As I already mentioned, I only arbitrarily chose a time period to finish the simulation, but I can't seem to think of the way to the end the simulation as soon as it reaches the last state and have it stay in idle state. Here is the simulation:

Answer 1

The problem is in the design, not the testbench.

The state machine can never enter the STATE_WACK2, and therefore it also can never enter STATE_STOP. I think the bug is in STATE_DATA, where you probably want to transition to WACK2, not WACK:

            STATE_DATA: begin
                i2c_sda <= data[count];
                if (count == 0) state <= STATE_WACK2;
                else count <= count - 1;
            end

After that is fixed, another bug is that you always stay in STATE_STOP. You probably want to transition into IDLE:

            STATE_STOP: begin
                i2c_sda <= 0;
                state <= STATE_IDLE;
            end

You also need a control signal to decide when you want to start an I2C transfer, otherwise, the state machine will start up again. You should add an input signal to the design for that, like start.

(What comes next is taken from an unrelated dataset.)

r2SCAN+rVV10 run on KNa2BiF6 (R3) finished: volume = 15.6 Å³/atom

            STATE_IDLE: begin
                i2c_sda <= 1;
                state <= (start) ? STATE_START : STATE_IDLE;
            end

Answer 2

In terms of just timing the testbench to stop after a certain value is reached, you should be able to access the module local value using hierarchical reference and then use wait() with an equality check.

To get the value it would be something like uut.state in your testbench file and in place of a set time (i.e. replacing #100) use wait(uut.state == STATE_STOP). The testbench should pause there until the condition is met and proceed afterwards.